Analysis of transverse elastic modulus and compressive deformation mechanism of cellulose crystals based on molecular dynamics

Abstract

Cellulose nanocrystals (CNCs) have been widely used as reinforcing agents for composite materials due to their excellent mechanical properties. CNC composites are inevitably deformed by external forces during use. In order to reduce the damage of CNC composites in application and improve their service life, their mechanical properties and deformation mechanisms need to be studied in depth. In this study, cellulose Iβ crystals were selected for molecular dynamics simulation of nanoindentation to predict the transverse elastic modulus of cellulose crystals. The simulation results were compared with existing nanoindentation tests to verify the simulation accuracy. The impact of the loading depth, loading speed, and radius of the spherical indenter on elastic modulus and surface deformation of a system was explored. The results show that the loading depth and loading speed of the indenter have weak influence on the elastic modulus, and the small radius of the indenter (1 nm) will lead to the distortion of the elastic modulus.

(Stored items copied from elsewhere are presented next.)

| formula | space group | case | theory | remark | result | experimental value |
|---|---|---|---|---|---|---|
| GaAl₄N₅ | Immm, #71 | [010] axis strained uniaxially by +1.5% | r2SCAN meta-GGA | without LO-TO splitting | highest Γ-point phonon frequency 808 cm-1 | - |
| Fr₃CsCuBr₃ | Amm2, #38 | - | DFT (PBEsol) | - | volume 48 Å3/atom | - |
| AgCd2InO4 | I-42m | - | DFT-LDA | - | elastic modulus C44 6.76 GPa; Poisson's ratio (Hill) 0.481 | - |
| GeTe | P3m1 | - | TASK | - | calculated band-gap energy 0.2 eV | GeTe (amorphous): optical gap 0.7 eV (298 K, Tauc extrapolation, optical absorption) |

DFT results

- Mn-doped Σ9 (114)[1-10] symmetric tilt grain boundary in fcc Cu, substituting for Cu, 3.69 solute atoms per nm²: r2SCAN + Landauer transport (remark: this method missed its lab check on pure metals' clean boundaries; a lower structure may exist; what a magnetic solute adds depends strongly on the functional; may not be converged) spin-up resistance-area product 0.255 fΩ m², specific resistance for spin-down electrons 0.593 fΩ m²
- orthorhombic HfO2 (No. 29), Al-on-Hf substitution, in its lowest form at each charge: r²SCAN (remark: not checked against measurements) relaxation volume (charge state -1, electron reservoir at the VBM) -2.1 Å^3, relaxation volume at charge -1, Fermi level at the bottom of the conduction band -3.9 Å^3, dE_f/dε_∥ ((001) biaxial strain, tension positive, charge state -1, EF = E_VBM) 43 meV/%, strain derivative of the defect formation energy under uniaxial tension along [100], charge state -1, Fermi level at the VBM -2 meV/%
- orthorhombic Ge4La3Pd4 (No. 71), r2SCAN structure, axes a < b < c: r²SCAN average Fermi velocity 4.21 ×10⁵ m/s
- 4-layer MoSe2 slab with the stacking sequence AbA BcB AbA BcB, sites lettered from the bottom, anions in capitals, doped by two symmetric gates, carriers at 300 K, atoms held fixed: LDA (remark: not checked against measurements) layer-resolved carrier fraction (layer 1 from the bottom, ne = 0.3×10¹³ cm⁻²) 0.16, layer-resolved carrier fraction (layer 2 from the bottom, ne = 0.3×10¹³ cm⁻²) 0.30, layer-resolved carrier fraction (layer 3 from the bottom, ne = 0.3×10¹³ cm⁻²) 0.39, layer-resolved carrier fraction (layer 4 from the bottom, ne = 0.3×10¹³ cm⁻²) 0.14, layer-resolved carrier fraction (layer 1 from the bottom, ne = 1×10¹³ cm⁻²) 0.18, layer-resolved carrier fraction (layer 2 from the bottom, ne = 1×10¹³ cm⁻²) 0.29
- amorphous SiO2 with 4.1 OH/nm², band of the rock of CH3 bonded to Si (mixed with the motion of the slab's own bonds; antisymmetric Si-C stretch of CH3 bonded to Si; the 3rd highest in wavenumber of 3 such; one mode per cell) at the reacting site after the step O-H* + O-SiMe2(NMe2)* → (O)2SiMe2* + HNMe2 (earlier: SiMe2(NMe2)2 binds at O-H and loses NMe2 as HNMe2), 1.5 nm² cell: PBEsol (remark: such values missed their lab check in r2SCAN+rVV10; one small patch, and a learned potential made the glass; the product may have lower forms; less sure, as it couples to atoms that were held) harmonic wavenumber 666 cm^-1
- the aqueous equilibrium [Fe(C2H3N3)(H2O)5]²⁺ ⇌ [Fe(C2H2N3)(H2O)5]⁺ + H⁺, ligand, in any protonation state: 1,2,4-triazole: r2SCAN-D4/SMD//B3LYP-D4 with no outer waters and a literature proton hydration energy (remark: the same calculation in ωB97M-V/SMD missed its lab check; the method's mean absolute error on like measurements is 4.0 log units) pKa (25 °C) 7.6
- the reaction Ir(cyclo[C(CHCH3)CHCHCHCH])* → Ir* + cyclo[C(CHCH3)CHCHCHCH]* on Ir(111): r2SCAN+rVV10//rev-vdW-DF2 (remark: the same calculation in rev-vdW-DF2 missed its lab check) reaction barrier measured from the adsorbed reactant 1.29 eV
- gas-phase reaction Ti(OtBu)4 → Ti(OH)(OtBu)3 + Me2C=CH2: ωB97M-V//PBE0-D3(BJ) (remark: not checked against measurements) ΔH_298K for the reaction 76.8 kJ mol⁻¹, G(products) − G(reactants) at 298 K and 1 bar 19 kJ mol⁻¹, G(products) − G(reactants) at 500 K and 1 bar -23 kJ mol⁻¹, G(products) − G(reactants) at 700 K and 1 bar -66 kJ mol⁻¹
- a free-standing (110) film of 8 cation layers cut from monoclinic (P21/c) Hf0.5Zr0.5O2, Hf and Zr in alternate planes, 2×1 cell, bare: r2SCAN+rVV10 (remark: not checked against measurements) mean cation q_Bader (cation layer 7 from the higher-E_vac face) 2.64 e, mean cation q_Bader (cation layer 8 from the higher-E_vac face) 2.58 e
- a-Si3N4 with 4.3 NH2/nm² and 4.3 NH/nm², etch step (*N)3SiF + HF(g) → (*N)2SiF2 + *NH (HF breaking the Si-N back bond), at the Si that starts bonded to F at 1.60, N at 1.73, N at 1.76 and N at 1.78 Å, whose 1.78 Å bond breaks, 1.16 nm² cell: RPBE//r2SCAN+rVV10 (remark: not checked against measurements; one patch of a glass that a learned potential made; one site of one small amorphous model; the surface is metastable, as it has a lower form) pre-reaction adsorption energy (negative = favorable) -0.43 eV
- amorphous In-Ga-Zn-O (In:Ga:Zn = 1:2:1), O atom (bonded to 1 In and 2 Zn; 2.71 Å from the defect) at an O vacancy holding two H (charge +2; as one H on metal and a hydroxyl; the missing O was bonded to 1 Ga and 3 Zn; nearest metals Zn at 1.8 Å, Zn at 1.9 Å, Zn at 2.1 Å, Ga at 2.4 Å and In at 3.4 Å): r²SCAN (remark: not checked against measurements; a learned potential made the glass; without the cell's charged background, about 0.2 eV higher per unit of positive charge; with the core hole its sign may differ) initial-state O 1s core-level binding energy shift relative to the O average in the defect-free film -0.53 eV, initial-state ΔBE(O 1s) vs. the same atom without the defect 0.20 eV
- RhAl(110) slab with Al/Rh termination carrying adsorbed Al(N(CH3)2)Cl2: RPBE//rev-vdW-DF2 (remark: the same calculation in rev-vdW-DF2 missed its lab check on binding energies) adsorption Gibbs free energy ΔG_ads(T, p) at T = 200 °C and p = 10 Pa, harmonic approximation 0.42 eV, adsorption Gibbs free energy ΔG_ads(T, p) at T = 300 °C and p = 10 Pa, harmonic approximation 0.71 eV, adsorption Gibbs free energy ΔG_ads(T, p) at T = 400 °C and p = 10 Pa, harmonic approximation 0.99 eV
- elementary step SiF3N(CH3)2* → N(CH3)2* + SiF3* over the Si termination of hexagonal MoSi2(10-11): r2SCAN+rVV10//rev-vdW-DF2 (remark: not checked against measurements) reaction energy relative to isolated adsorbed species, without coadsorbate interactions -0.61 eV
- polar Pca2₁ Hf0.5Zr0.5O2 containing Gd on 6.25% of cation sites together with compensating O-site vacancies on 1.56% of O sites, (001) film at +3% biaxial strain, one quasi-random Hf15Zr15Gd2O63 cell, lowest unconstrained path found for polarization reversal in 32 formula units: PBEsol (remark: not checked against measurements; the path passes a structure below both polar states; its saddle is one of uniform reversal) polarisation switching barrier 18.1 meV per formula unit
- Si-I, Fe at an interstitial site: r2SCAN with HSE06 band edges (remark: a lower state may be missing; less sure for a partly filled d or f shell) (0/+) CTL above the VBM 0.41 eV, (0/+) CTL below the CBM 0.73 eV [measured: Si (Fd-3m): defect level above the valence band = 0.38 eV (for Fe, donor, interstitial), defect level below the conduction band = 0.78873 eV (single crystal, for Fe, donor, neutral interstitial Fe, 0/+, lowest of three series (Fe+ core in ground level), transmission and photothermal ionization)]
- N dopant at the O site of amorphous Ga-Zn-O with cation ratio Ga:Zn = 1:2, at an O site originally bonded to Ga at 1.82 Å, Zn at 1.92 Å, Zn at 1.99 Å, Fermi level at the conduction band minimum, against ½N2 and ½O2: HSE06 (remark: a learned potential made the glass; not checked against measurements, and a related check on crystals missed; one site in one model) E^f (q = +1) 6.33 eV, E^f (q = -1) 3.63 eV
- B1 MgO, Fe-on-Mg substitution, in its lowest form at each charge: HSE06 (remark: not checked against measurements) relaxation volume (charge state -1, electron reservoir at the VBM) 5.0 Å^3, relaxation volume at charge -1, Fermi level at the bottom of the conduction band -5.4 Å^3
- gas-phase dissociation MoCpH(CO) → MoCp(CO) + H: ωB97M-V//ωB97X-D3(BJ) (remark: not checked against measurements; a ground state's spin is unsure) bond dissociation energy at 0 K 2.76 eV
- amorphous InGaZnO4 of low density (5.53 g/cm³), In atom (neighbours O at 2.06, 2.08, 2.08 and 2.09 Å; nearest metal In at 3.16 Å; 2.26 Å from the defect) at an O vacancy (charge +2; the missing O was bonded to 1 In, 1 Ga and 1 Zn; nearest metals Ga at 2.0 Å, Zn at 2.1 Å, In at 2.3 Å, Ga at 2.6 Å and Ga at 3.3 Å): r²SCAN (remark: such values missed their lab check, which had only other elements; a learned potential made the glass; includes a lasting rearrangement of the glass) QCC C_Q for In-115 305 MHz, quadrupolar asymmetry 0.30
- HCl on clean InAs(110), coverage 0.64 per nm², intact: r2SCAN+rVV10 (remark: this method missed its lab check) E_ads (negative for stable adsorption) -0.57 eV
- amorphous TiO2 with 4.1 OH/nm², (1,3-cyclohexadiene)(p-cymene)ruthenium adsorbed, 1.46 nm² cell, gas at 10 Pa: transition-state theory on optB88-vdW//r2SCAN+rVV10 (remark: not checked against measurements; one patch of a glass that a learned potential made) log10 θ_mol,eq (fractional, non-reactive) at 250 °C -0.8
- hydrogenated amorphous silicon, with 10% H (modelled as H12Si108), one HF molecule, at one cell's bottleneck, in a ring of 11 Si atoms, centred 1.46 Å from the nearest atom of the undisturbed glass, closest contact H to H 1.22 Å: transition-state theory on r2SCAN+rVV10 (remark: not checked against measurements; a learned potential made the glass; for the intact gas, which may also react with the glass; a lower path may be missing; uncertain by an order of magnitude or more; a real film may be far more permeable) base-10 logarithm of the gas permeability of that cell in mol/(m·s·Pa) at 25 °C in the dilute limit -33.4, base-10 logarithm of the gas permeability of that cell in mol/(m·s·Pa) at 200 °C in the dilute limit -26.7, base-10 logarithm of the gas permeability of that cell in mol/(m·s·Pa) at 400 °C in the dilute limit -23.3
- SiH2Cl adsorbed on the Si/Ti-terminated Ti5Si3(0001) surface: rev-vdW-DF2 (remark: the program warned about an electronic state) Bader charge on the adsorbate (net) -0.79 e, work function shift on adsorption at 1 adsorbate per 1.44 nm² 0.01 eV, upper end of the adsorbate's harmonic vibrational spectrum 1869 cm^-1
- a free-standing (001) film of 6 cation layers cut from non-polar orthorhombic (Pbcn) ZrO2, indexed on a 5.0 × 5.6 × 5.2 Å cell, with 2 H2O taken up on each face per 28 Å² cell: PBEsol on r2SCAN+rVV10 geometries (remark: not checked against measurements; the Pbcn crystal isn't quite a minimum; it may have no barrier to the lower form; only metastable) energy above the monoclinic bulk (space group P21/c), with H2O referenced to the free molecule at 0 K 70.3 meV per cation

Simulation summary

We ran a mean-field microkinetic model on RPBE//rev-vdW-DF2 (worse than guessing on published processes) on thermal atomic layer deposition of TaSi₂ from TaCl₅ followed by SiH₃CH₃ on the Si-terminated TaSi₂(101̄2) surface (doses: 10 Pa for 2 s then 100 Pa for 10 s, with 5 s purges) (remark: this model missed its lab check; some by-products' volatility is assumed; saturation is unsure, as dense layers rebuild the surface; no growth of TaSi2, with solid TaC favoured; that may be false, as this functional puts deposition too far uphill) and found that its net per-cycle Si growth at 100 °C is 0.00 atoms/nm² and its net per-cycle Ta growth at 100 °C is 0.00 atoms/nm².

We ran PBEsol on rutile TiO2 with 3 Te for Ti in 8 formula units (one quasi-random cell, stress-free, space group C2, the ideal rutile cell's axes a ≤ b, single domain at 0 K and fixed strain) (remark: the same calculation in r2SCAN+rVV10 missed its lab check; the cell is polar, so this may be a frozen ferroelectric's response; undoped rutile TiO2 comes out much too soft) and found that its lowest eigenvalue of ε(0) is 13.7, its intermediate principal static relative permittivity is 76.8 and its static dielectric constant ε_s (largest principal component) is 92.9.

When the removal of one surface atom as SiF4(g) on hydroxylated (0001) surface of α-quartz SiO₂, initially with 9.7 geminal silanol groups nm⁻², after adsorbing 2.8 HF nm⁻² (1.44 nm² cell) is calculated with RPBE//r2SCAN+rVV10 (remark: not checked against measurements; an upper bound), the lowest removal energy found among the sites, with any ligands supplied by the surface is 11.67 eV.

When a surface Ir atom (bonded to 9 Ir, and to O of the adsorbate; level with the adsorbate-free surface's top heavy atom) beside reacted SOCl2 (split into OS (on Ir) and 2 × Cl (on Ir)) on bare Ir(111) (coverage 0.98 per nm²) is calculated with r2SCAN ΔSCF on r2SCAN+rVV10 geometries (remark: other products may be lower), the iridium 4f7/2 electron binding energy below the Fermi level after calibration against a single experimental peak is 60.67 eV, the iridium 4f7/2 core-electron binding energy shift (ΔCEBE) from the same level in the substrate is -0.14 eV, the initial-state contribution to the substrate-referenced iridium 4f7/2 binding-energy shift is -0.20 eV and the final-state contribution to the Ir 4f7/2 core-level shift relative to the substrate peak is 0.06 eV.

We ran PBE0-D3(BJ)/SMD//B3LYP-D4 with no outer waters on the aqueous conversion of [Sr(C6H4O2)(H2O)6] (distorted dodecahedral, singlet, ligand bound by 2 phenolic O) to [Sr(C6H5O2)(OH)(H2O)6] (capped square antiprismatic, singlet, ligand bound by 1 phenolic O and 1 phenolic OH, protonated at coordinated phenolic O) (balanced by liquid water; ligand, in any protonation state: catecholate) (remark: not checked against measurements) and found that its standard Gibbs free energy change at 25 °C is 29.6 kJ mol⁻¹.

When the reaction CH3C(CH)OH* → CH2C(CH)OH* + H* on Ni(111) is calculated with harmonic transition-state theory on optB88-vdW//rev-vdW-DF2 (remark: the same calculation in rev-vdW-DF2 missed its lab check on barriers), the log10 of the forward rate constant in s⁻¹ at 200 °C is 5.8, the log10 of the forward rate constant in s⁻¹ at 300 °C is 7.0, the log10 of the forward rate constant in s⁻¹ at 400 °C is 7.8 and the log10 of the reverse rate constant in s⁻¹ at 300 °C, per site at unit coverages is 6.5.

We ran PBEsol on r2SCAN+rVV10 geometries on a freestanding (111)-oriented cubic Fm-3m ZrO₂ thin film with a thickness of 4 cation layers (bare, held to its symmetry) (remark: not checked against measurements; keeps its phase only while its symmetry is held) and found that its surface energy per unit area (mean of both faces) is 1.02 J/m^2, its relative energy with the bulk monoclinic (P21/c) phase set to zero is 499.5 meV per cation and its abs. face-to-face vacuum-level offset is 0.00 eV.
| Crystal | Case | Functional | Remark | Ir 4f7/2 binding energy (referenced to the Fermi level, calibrated to one measured line) [eV] | XPS chemical shift of Ir 4f7/2 from the substrate component [eV] | Initial-state component of the Ir 4f7/2 binding energy shift with respect to the substrate line [eV] | Final-state component of the Ir 4f7/2 CLS (referenced to the substrate line) [eV] |
|---|---|---|---|---|---|---|---|
| Ir(111), with a quarter layer of O in fcc hollows (2×2) | surface Ir atom (bonded to H and 12 Ir; 3.5 Å below the adsorbate-free surface's top heavy atom) beside reacted Ta(NMe2)5 (split into C10H28N5Ta (on Ir and O) and 2 × H (on Ir)), coverage 0.98 per nm² | r2SCAN ΔSCF on r2SCAN+rVV10 geometries | its lab check passed, but had no case like this; other products may be lower | 60.78 | -0.03 | -0.05 | 0.02 |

The compression deformation mechanism of cellulose crystal at the molecular level was analyzed by analyzing changes in cellulose crystal indentation morphology, molecular potential energy and hydrogen bond number during compression simulation. As the indenter radius and loading depth increase, the deformation degree of cellulose crystal also increases, whereas the loading speed within the 50–150 m/s range does not significantly influence on the deformation degree of cellulose crystal. These results may guide the production of nanocomposites with cellulose crystal reinforcements, which can be useful for preventing material damage and enhancing material efficiency.